Here's a new strip that covers something I mentioned a while ago, the collateral effects of our new robot governor. I wonder what Arnold's signature looks like. Will it be in crayon? Will he use superfluous umlauts? All the more reason to rocket myself toward graduation. Well, that and the money.
Interview season is thankfully winding to a close, and I have an offer, god damn it, so the pressure is off. Two more interviews left and it'll be a miracle if I'm sober for either of them. Especially considering that one firm doesn't even want me to wear a suit. Can we say Pantsless Interview Wednesday? I think we can, oh, I think we can.

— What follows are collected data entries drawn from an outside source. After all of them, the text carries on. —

Relaxed structures from a DFT study of these cases:
- the reaction O-H* + RuO4 → O-RuO3(OH)* on amorphous Al2O3 with 7.2 OH per nm²
- RuO4 adsorbed on amorphous Al2O3 with 7.2 OH per nm²

They can include metastable forms and reference structures, such as a clean host or a free molecule. Learned potentials proposed many of the starting structures, and made any amorphous part.

A slab (Al36H14O61), relaxed in r2SCAN+rVV10 with the first 52 atoms held:
111
Lattice="10.3634 0 0 -0.0736 10.699 0 0 0 30" pbc="T T F"
H 0.559 4.656 6
H 9.607 0.713 6.199
H 5.632 10.403 6.731
O 0.467 5.129 6.829
O 9.748 10.666 6.761
H 9.216 6.821 7.071
O 5.081 10.394 7.52
H 5.85 3.325 7.611
H 1.074 0.032 7.696
O 8.667 6.339 7.703
O 9.895 2.857 7.856
O 7.309 9.059 7.923
O 7.394 1.112 8.008
O 5.21 2.731 8.013
O 2.407 3.369 8.13
Al 9.449 4.684 8.081
Al 1.776 5.05 8.104
O 2.843 6.349 8.106
Al 8.641 10.293 8.097
O 1.708 0.529 8.281
Al 1.059 2.227 8.485
Al 5.694 1.061 8.626
O 7.882 4.029 8.639
O 9.609 8.793 8.656
Al 8.473 2.212 8.85
Al 5.698 9.097 8.78
Al 8.071 7.672 8.858
O 3.776 9.044 9.201
Al 3.864 3.176 9.336
O 0.419 4.942 9.326
O 9.387 0.712 9.424
Al 3.141 7.388 9.432
O 4.031 1.361 9.509
O 6.329 7.542 9.528
Al 2.936 10.63 9.5
O 5.972 10.427 9.972
Al 6.879 4.149 10.114
O 0.801 2.328 10.245
O 5.134 4.168 10.174
Al 10.305 8.272 10.16
O 1.593 7.613 10.329
O 9.011 7.104 10.36
O 7.605 2.534 10.503
O 2.728 4.054 10.619
Al 0.226 0.58 10.739
O 4.096 6.629 10.674
Al 0.954 4.024 10.781
O 1.936 10.629 10.955
O 7.274 5.504 11.122
Al 5.875 6.843 11.183
O 9.971 9.604 11.252
Al 4.009 4.947 11.604
Al 5.887 10.123 11.642
Al 8.892 5.933 11.7
O 10.055 4.546 11.953
Al 8.015 1.817 12.089
Al 1.988 7.267 12.083
O 9.745 1.329 12.21
O 6.371 8.449 12.192
O 4.388 10.534 12.501
O 6.891 0.552 12.576
O 2.476 5.649 12.569
O 5.235 5.971 12.621
O 0.266 7.422 12.663
Al 2.552 10.396 12.689
O 4.512 3.569 12.771
Al 10.093 9.123 12.897
O 2.734 8.533 13.063
O 7.63 3.124 13.179
O 2.307 1.427 13.323
O 8.612 5.927 13.511
O 0.877 10.225 13.533
Al 0.397 1.205 13.711
Al 3.491 2.588 13.832
Al 6.011 3.333 13.783
Al 9.673 4.36 13.809
Al 7.061 8.506 13.872
Al 5.341 0.232 14.046
O 8.812 8.618 13.961
O 0.302 2.914 14.341
Al 2.267 5.354 14.312
Al 5.128 6.14 14.325
O 5.069 1.911 14.497
O 0.547 5.511 14.534
Al 9.957 7.038 14.459
H 1.247 3.25 14.657
O 2.621 3.737 14.8
O 6.489 7.144 14.806
O 6.617 9.99 14.787
O 9.397 0.921 14.921
O 6.045 4.715 14.918
O 3.492 6.566 14.879
Al 2.845 8.334 14.933
O 3.881 9.988 14.907
Al 7.642 5.627 15.094
O 0.981 8.043 15.173
O 8.655 4.135 15.341
Al 8.043 10.652 15.653
Al 9.171 2.51 15.862
O 8.854 6.739 15.942
H 3.885 10.058 15.879
H 0.836 8.362 16.073
H 8.571 7.584 16.348
O 7.611 1.559 16.363
O 3.002 8.612 16.691
O 8.487 9.416 16.79
H 7.011 1.769 17.079
O 10.122 2.464 17.288
H 3.042 7.867 17.288
H 0.329 3.192 17.529
H 8.983 9.669 17.57

A slab (Al36H14O65Ru), relaxed in r2SCAN+rVV10 with the first 52 atoms held:
116
Lattice="10.3634 0 0 -0.0736 10.699 0 0 0 30" pbc="T T F"
H 0.559 4.656 6
H 9.607 0.713 6.198
H 5.632 10.403 6.731
O 0.467 5.129 6.828
O 9.748 10.666 6.761
H 9.216 6.821 7.071
O 5.081 10.394 7.52
H 5.85 3.325 7.611
H 1.074 0.032 7.696
O 8.667 6.339 7.703
O 9.895 2.857 7.856
O 7.309 9.059 7.923
O 7.394 1.112 8.008
O 5.21 2.731 8.013
O 2.407 3.369 8.13
Al 9.449 4.684 8.081
Al 1.776 5.05 8.104
O 2.843 6.349 8.106
Al 8.641 10.293 8.097
O 1.708 0.529 8.281
Al 1.059 2.227 8.485
Al 5.694 1.061 8.626
O 7.882 4.029 8.639
O 9.609 8.793 8.656
Al 8.473 2.212 8.85
Al 5.698 9.097 8.78
Al 8.071 7.672 8.858
O 3.776 9.044 9.201
Al 3.864 3.176 9.336
O 0.419 4.942 9.326
O 9.387 0.712 9.424
Al 3.141 7.388 9.432
O 4.031 1.361 9.509
O 6.329 7.542 9.528
Al 2.936 10.63 9.5
O 5.972 10.427 9.972
Al 6.879 4.149 10.114
O 0.801 2.328 10.245
O 5.134 4.168 10.174
Al 10.305 8.272 10.16
O 1.593 7.613 10.329
O 9.011 7.104 10.36
O 7.605 2.534 10.503
O 2.728 4.054 10.619
Al 0.226 0.58 10.739
O 4.096 6.629 10.674
Al 0.954 4.024 10.781
O 1.936 10.629 10.955
O 7.274 5.504 11.122
Al 5.875 6.843 11.183
O 9.971 9.604 11.252
Al 4.009 4.947 11.604
Al 8.89 5.937 11.704
Al 5.939 10.142 11.675
O 10.068 4.559 11.969
Al 8.072 1.798 12.063
Al 1.966 7.262 12.075
O 9.816 1.385 12.187
O 6.34 8.411 12.172
O 7.2 0.377 12.451
O 2.468 5.651 12.574
O 5.222 5.954 12.623
O 4.438 10.536 12.608
O 0.247 7.429 12.677
Al 2.551 10.389 12.701
O 4.505 3.55 12.782
Al 10.05 9.131 12.889
O 2.74 8.521 13.04
O 7.603 3.051 13.199
O 2.293 1.428 13.319
O 8.614 5.917 13.522
O 0.865 10.205 13.518
Al 0.409 1.197 13.684
Al 3.468 2.591 13.836
Al 5.995 3.283 13.797
Al 9.707 4.39 13.823
Al 7.027 8.496 13.828
O 8.783 8.625 13.978
Al 5.075 0.127 14.302
Al 2.265 5.367 14.313
Al 5.117 6.13 14.324
O 0.295 2.91 14.351
O 5.016 1.878 14.535
Al 9.944 7.068 14.498
O 0.556 5.551 14.568
H 1.242 3.244 14.679
O 6.501 9.963 14.73
O 9.356 0.882 14.832
O 2.602 3.75 14.798
O 6.477 7.135 14.79
O 6.037 4.694 14.917
O 3.471 6.602 14.889
Al 2.771 8.347 14.894
O 3.497 10.064 14.981
Al 7.632 5.612 15.088
O 0.962 8.077 15.243
O 8.678 4.126 15.357
Al 7.964 10.643 15.547
Al 9.168 2.46 15.763
H 0.725 8.882 15.754
O 8.822 6.733 15.954
O 7.592 1.563 16.28
H 8.522 7.58 16.344
O 1.322 10.357 16.576
H 0.927 0.523 16.652
O 8.413 9.431 16.712
O 2.921 1.563 16.842
O 3.14 8.557 16.753
H 6.867 1.794 16.86
O 4.938 10.672 16.872
O 10.279 2.139 17.081
Ru 3.233 10.632 17.054
H 0.488 2.818 17.438
H 2.638 8.085 17.426
H 8.931 9.7 17.474
O 3.05 10.262 18.687

Relaxed structures: Hf6NiSe2

One point defect at a time was put into Hf6NiSe2: Hf vacancy (11-fold site); Ni interstitial; H interstitial. The perfect cell has 27 atoms. Its lattice was held, and the atoms relaxed.

Hf6NiSe2 (P31m), relaxed in r2SCAN:
{"group": "P31m", "cell": {"a": 7.368, "c": 3.574}, "sites": [["Hf", "3c", 0, 0.4119, 0], ["Hf", "3c", 0, 0.7547, 0.4999], ["Ni", "1a", 0, 0, 0.0002], ["Se", "2b", "1/3", "2/3", 0.5002]]}

Hf6NiSe2 (P31m), relaxed in PBEsol:
{"group": "P31m", "cell": {"a": 7.321, "c": 3.538}, "sites": [["Hf", "3c", 0, 0.2467, 0.5002], ["Hf", "3c", 0, 0.5883, 0.0001], ["Ni", "1a", 0, 0, 0.9997], ["Se", "2b", "1/3", "2/3", 0.4997]]}

A neutral Hf vacancy (11-fold site) in Hf6NiSe2 (P31m), 27-atom cell, relaxed in r2SCAN:
26
Lattice="7.3684 0 3.5745 -3.6842 6.3812 3.5745 -3.6842 -6.3812 3.5745" pbc="T T T"
Hf -1.821 0 1.803
Ni 7.29 0 3.543
Hf -1.524 -2.539 3.578
Ni 0.016 0 3.564
Hf 3.04 0 3.587
Hf -1.524 2.539 3.578
Hf -2.741 -4.838 5.284
Se -0.006 -4.257 5.326
Se -0.006 4.257 5.326
Hf -2.741 4.838 5.284
Se -3.699 -2.129 5.407
Se 3.695 -2.14 5.357
Hf 0.907 -1.546 5.379
Hf -1.842 0 5.421
Hf 0.907 1.546 5.379
Se -3.699 2.129 5.407
Se 3.695 2.14 5.357
Hf 2.179 -3.764 7.145
Hf -1.482 -2.661 7.148
Hf 3.046 0 7.146
Hf -1.482 2.661 7.148
Hf 2.179 3.764 7.145
Ni -0.023 0 7.193
Hf -1.888 0 8.85
Hf 0.929 -1.551 8.991
Hf 0.929 1.551 8.991

A neutral Hf vacancy (11-fold site) in Hf6NiSe2 (P31m), 27-atom cell, relaxed in PBEsol:
26
Lattice="7.3215 0 3.5376 -3.6607 6.3406 3.5376 -3.6607 -6.3406 3.5376" pbc="T T T"
Hf -1.819 0 1.784
Hf -1.511 -2.524 3.541
Ni 0.016 0 3.527
Ni 7.233 0 3.501
Hf -1.511 2.524 3.541
Hf 3.019 0 3.553
Hf -2.721 -4.8 5.223
Hf -2.721 4.8 5.223
Se -0.005 -4.229 5.267
Se 3.671 -2.124 5.303
Hf 0.905 -1.545 5.326
Hf 0.905 1.545 5.326
Se 3.671 2.124 5.303
Se -0.005 4.229 5.267
Se -3.673 -2.118 5.357
Hf -1.845 0 5.374
Se -3.673 2.118 5.357
Hf 2.164 -3.737 7.072
Hf -1.469 -2.65 7.073
Ni -0.018 0 7.122
Hf 3.028 0 7.073
Hf -1.469 2.65 7.073
Hf 2.164 3.737 7.072
Hf -1.895 0 8.749
Hf 0.931 -1.55 8.902
Hf 0.931 1.55 8.902

A neutral Ni interstitial in Hf6NiSe2 (P31m), 27-atom cell, relaxed in r2SCAN:
{"group": "R3", "cell": {"a": 12.762, "c": 10.723}, "sites": [["Hf", "9b", 0.0783, 0.8332, 0.5081], ["Hf", "9b", 0.0796, 0.8315, 0.8254], ["Hf", "9b", 0.08, 0.8294, 0.1617], ["Hf", "9b", 0.1789, 0.4451, 0.3365], ["Hf", "9b", 0.1904, 0.4642, 0.6657], ["Hf", "9b", 0.1925, 0.4646, 0.9929], ["Ni", "3a", 0, 0, 0.6608], ["Ni", "9b", 0.0048, 0.6679, 0.9979], ["Se", "3a", 0, 0, 0.1632], ["Se", "3a", 0, 0, 0.4601], ["Se", "3a", 0, 0, 0.863], ["Se", "9b", 0.0009, 0.3367, 0.832]]}

A neutral Ni interstitial in Hf6NiSe2 (P31m), 27-atom cell, relaxed in PBEsol:
{"group": "R3", "cell": {"a": 12.681, "c": 10.613}, "sites": [["Hf", "9b", 0.0786, 0.8347, 0.5084], ["Hf", "9b", 0.0798, 0.8328, 0.8252], ["Hf", "9b", 0.0805, 0.8304, 0.1616], ["Hf", "9b", 0.1785, 0.4442, 0.3363], ["Hf", "9b", 0.1899, 0.4631, 0.6661], ["Hf", "9b", 0.1921, 0.4637, 0.9925], ["Ni", "3a", 0, 0, 0.6611], ["Ni", "9b", 0.0049, 0.6678, 0.998], ["Se", "3a", 0, 0, 0.1631], ["Se", "3a", 0, 0, 0.4584], ["Se", "3a", 0, 0, 0.8652], ["Se", "9b", 0.0006, 0.3365, 0.8319]]}

A neutral H interstitial in Hf6NiSe2 (P31m), 27-atom cell, relaxed in r2SCAN:
28
Lattice="7.3684 0 3.5745 -3.6842 6.3812 3.5745 -3.6842 -6.3812 3.5745" pbc="T T T"
Hf 0.911 -1.562 1.791
Hf -1.811 0.003 1.811
Hf 0.894 1.561 1.784
Hf -1.531 -2.623 3.571
Ni 0.004 -0.001 3.581
Hf 3.034 0.016 3.573
H 4.962 0.696 3.572
Hf -1.527 2.626 3.58
Se -0.037 -4.213 5.313
Se -3.686 -2.129 5.361
Se 3.679 -2.13 5.36
Hf 0.915 -1.556 5.362
Hf -1.811 0.002 5.363
Hf 0.898 1.567 5.361
Se -3.687 2.136 5.364
Se 3.65 2.17 5.407
Se -0.002 4.253 5.365
Hf 2.145 -3.753 7.143
Hf -1.52 -2.629 7.147
Ni -7.326 -0.024 7.148
Hf -4.32 0.004 7.148
Ni 0.009 -0.001 7.146
Hf 3.048 0.013 7.153
Hf -1.52 2.629 7.151
Hf 2.17 3.743 7.155
Hf 0.919 -1.56 8.931
Hf -1.809 -0.002 8.91
Hf 0.905 1.563 8.937

A neutral H interstitial in Hf6NiSe2 (P31m), 27-atom cell, relaxed in PBEsol:
28
Lattice="7.3215 0 3.5376 -3.6607 6.3406 3.5376 -3.6607 -6.3406 3.5376" pbc="T T T"
Hf 0.908 -1.56 1.772
Hf -1.809 0.001 1.8
Hf 0.894 1.56 1.766
Hf -1.52 -2.607 3.536
Ni 0.005 -0.001 3.546
Hf 3.01 0.019 3.536
H 4.937 0.691 3.535
Hf -1.516 2.61 3.543
Ni -3.63 6.321 3.536
Se -0.033 -4.191 5.261
Se -3.663 -2.116 5.306
Se 3.656 -2.115 5.305
Hf 0.914 -1.556 5.306
Hf -1.809 0.001 5.309
Hf 0.899 1.567 5.306
Se -3.663 2.122 5.309
Se -0.002 4.226 5.31
Se 3.63 2.152 5.35
Hf 2.132 -3.727 7.07
Hf -1.507 -2.615 7.073
Hf -4.297 0.004 7.073
Ni 0.011 -0.001 7.07
Hf 3.024 0.012 7.08
Hf -1.509 2.613 7.077
Hf 2.155 3.723 7.08
Hf 0.916 -1.558 8.84
Hf -1.807 -0.004 8.81
Hf 0.904 1.563 8.844
Relaxed surfaces of K2CeTe3O12 (R-3m)

Miller indices refer to the conventional cell with roughly a = 7.3 Å, c = 19.3 Å. A slab's termination, or an adsorbate's site, needn't be the most stable one. Unless it was free, the lattice is the bulk crystal's, which may come from another functional.

A (11-20) slab (2 Ce, 4 K, 24 O and 6 Te atoms), relaxed in r2SCAN with the first 10 atoms held:
36
Lattice="7.647 0 0 0.7614 10.5142 0 0 0 23.5712" pbc="T T F"
O 3.403 1.23 11.418
O 5.006 9.284 11.418
O 0.654 1.476 11.49
O 7.755 9.038 11.49
Te 2.102 2.629 11.786
Te 6.306 7.886 11.786
O 3.551 3.781 12.081
O 4.858 6.733 12.081
O 0.802 4.027 12.153
O 7.607 6.487 12.153
O 5.47 7.437 6.947
K 2.872 8.077 7.585
O 8.079 6.864 7.912
Te 6.661 7.979 8.188
O 7.796 9.484 8.322
O 5.107 9.308 8.634
O 2.902 10.317 9.487
K 7.858 4.882 9.608
O 5.498 0.946 9.843
O 6.293 7.224 9.94
Te 3.91 0.006 10.044
O 1.976 3.072 10.011
Ce 7.602 0.107 10.136
Ce 4.159 5.365 13.435
Te 0.467 5.263 13.528
O 2.089 1.967 13.632
O 6.18 8.329 13.56
O 2.055 6.203 13.728
K 4.415 10.139 13.963
O 6.345 5.06 14.085
O 0.903 4.051 14.937
O 3.592 4.226 15.249
Te 2.457 2.722 15.383
O 3.875 1.607 15.659
K 6.315 2.82 15.986
O 1.266 2.18 16.624

A (11-20) slab with OH added as an adsorbate (2 Ce, 1 H, 4 K, 25 O and 6 Te atoms, net moment 0.4 μB), relaxed in r2SCAN with the first 23 atoms held:
38
Lattice="7.647 0 0 0.7614 10.5142 0 0 0 23.5712" pbc="T T F"
O 5.47 7.437 5.697
K 2.872 8.077 6.335
O 8.079 6.864 6.662
Te 6.661 7.979 6.938
O 7.796 9.484 7.072
O 5.107 9.308 7.384
O 2.902 10.317 8.237
K 7.858 4.882 8.358
O 5.498 0.946 8.593
O 6.293 7.224 8.69
Te 3.91 0.006 8.794
O 1.976 3.072 8.761
Ce 7.602 0.107 8.886
O 3.403 1.23 10.168
O 0.654 1.476 10.24
O 7.755 9.038 10.24
O 5.006 9.284 10.168
Te 2.102 2.629 10.536
Te 6.306 7.886 10.536
O 3.551 3.781 10.831
O 4.858 6.733 10.831
O 0.802 4.027 10.903
O 7.607 6.487 10.903
Te 0.802 5.384 12.237
O 2.206 6.599 12.245
Ce 4.178 5.266 12.324
O 2.054 1.888 12.365
O 6.276 8.489 12.478
K 3.702 9.72 12.554
O 2.016 4.373 13.338
O 6.921 5.262 13.258
O 5.585 7.559 13.339
H 6.278 6.864 13.501
Te 2.785 2.518 14.042
O 4.282 3.663 14.029
O 3.788 1.018 14.29
K 6.497 2.284 14.556
O 1.43 2.444 15.226

A (11-20) slab (2 Ce, 4 K, 24 O and 6 Te atoms), relaxed in r2SCAN with the first 23 atoms held:
36
Lattice="7.647 0 0 0.7614 10.5142 0 0 0 23.5712" pbc="T T F"
O 5.47 7.437 5.697
K 2.872 8.077 6.335
O 8.079 6.864 6.662
Te 6.661 7.979 6.938
O 7.796 9.484 7.072
O 5.107 9.308 7.384
O 2.902 10.317 8.237
K 7.858 4.882 8.358
O 5.498 0.946 8.593
O 6.293 7.224 8.69
Te 3.91 0.006 8.794
O 1.976 3.072 8.761
Ce 7.602 0.107 8.886
O 3.403 1.23 10.168
O 0.654 1.476 10.24
O 7.755 9.038 10.24
O 5.006 9.284 10.168
Te 2.102 2.629 10.536
Te 6.306 7.886 10.536
O 3.551 3.781 10.831
O 4.858 6.733 10.831
O 0.802 4.027 10.903
O 7.607 6.487 10.903
O 2.222 6.539 12.132
Ce 4.173 5.329 12.218
Te 0.733 5.392 12.219
O 6.17 8.328 12.31
O 2.096 1.925 12.372
K 4.079 9.831 12.649
O 6.829 5.035 13.122
O 2.04 4.439 13.318
O 4.307 3.814 13.89
Te 2.806 2.646 14.032
O 3.89 1.221 14.353
K 6.549 2.468 14.481
O 1.473 2.561 15.236

A (11-20) slab with OH added as an adsorbate (2 Ce, 1 H, 4 K, 25 O and 6 Te atoms, net moment 1 μB), relaxed in HSE06+D4 with the first 23 atoms held:
38
Lattice="7.647 0 0 0.7614 10.5142 0 0 0 23.5712" pbc="T T F"
O 5.47 7.437 5.697
K 2.872 8.077 6.335
O 8.079 6.864 6.662
Te 6.661 7.979 6.938
O 7.796 9.484 7.072
O 5.107 9.308 7.384
O 2.902 10.317 8.237
K 7.858 4.882 8.358
O 5.498 0.946 8.593
O 6.293 7.224 8.69
Te 3.91 0.006 8.794
O 1.976 3.072 8.761
Ce 7.602 0.107 8.886
O 3.403 1.23 10.168
O 0.654 1.476 10.24
O 7.755 9.038 10.24
O 5.006 9.284 10.168
Te 2.102 2.629 10.536
Te 6.306 7.886 10.536
O 3.551 3.781 10.831
O 4.858 6.733 10.831
O 0.802 4.027 10.903
O 7.607 6.487 10.903
Te 0.801 5.374 12.235
O 2.024 1.871 12.321
O 2.169 6.594 12.3
Ce 4.185 5.245 12.376
O 6.325 8.522 12.44
K 3.625 9.617 12.58
O 6.924 5.296 13.237
O 1.967 4.323 13.319
O 5.662 7.635 13.327
H 6.323 6.91 13.465
Te 2.712 2.475 14.017
O 4.208 3.574 14.086
O 3.664 0.945 14.246
K 6.389 2.107 14.555
O 1.331 2.383 15.156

I once met a bartender who told me that he hated bartending, but he'd much rather tend bar for the rest of his life than go out and find another job. They say that when cats chase mice it's not the having, it's the getting. Well, when it comes to employment it's definitely the having for me. I hate job interviews. I cannot begin to tell you how relieved I am that I don't have to face Spring OCI. Anyone who has met me just once or twice can attest to the fact that I'm not the warmest bun in the oven when it comes to making first impressions, and convincing dozens of attorneys that I'm the kind of person they'll enjoy spending twelve hours a day with in thirty minutes or less has proven to be quite the challenge. Exacerbating this innate personality flaw is my recently-developed tendency to have asthma attacks after three or four interviews. So as my lungs begin to close my affability decreases even more, and after I sneak an inhaler blast the adrenaline makes me jittery. In short, I'm a recruitment fucking train wreck.
And this train just derailed. I'm off to study.